Thank you for your question.
There’s no default threshold, but as our Query Data guide explains,
Depending on your data and your query, you may get fewer than
top_k
results. This happens whentop_k
is larger than the number of possible matching vectors for your query.
Could you share more about:
- Your data - what you’re indexing
- How you’re querying it
and any relevant code you have? If you do share your code, please be careful not to include any secrets such as your Pinecone API key.
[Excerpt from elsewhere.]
Compound & Space group & Theory & Interband ε2 (1 eV) \\
\hline
PdRhBi & C2/m & ML-r2SCAN & 38.1 \\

That would help us debug further.
Hope this helps!
Best,
Zack
The pinecone_index has around 350,000 vectors, out of which the filter passes around 40 files here. The data is from a custom model which gets 64 dimensional vectors from any audio file. So, I am querying with 1 vector embedding(for an audio) to find a closes match within the rest of the 40 audio files(or vectors)
Here is the code I have -
compatible_vectors = pinecone_index.query(
vector=vector_embedding,
top_k=5,
include_metadata=True,
filter={
"$and": [
{"field1": field1_filter},
{"filename": {"$in": list_of_filenames}},
]
},
)
My question mainly is two parts -
- Shouldn’t pinecone at least return the closest matches anyway, since I can get the cosine distances between the vector_embedding above and the rest of the 40 embeddings?
- Can anything be done from the user side to mitigate this?
@siddharth We recently experienced an incident during which some queries returned no results. Are you still experiencing this behavior now? If so, can you please share the name of the index in question?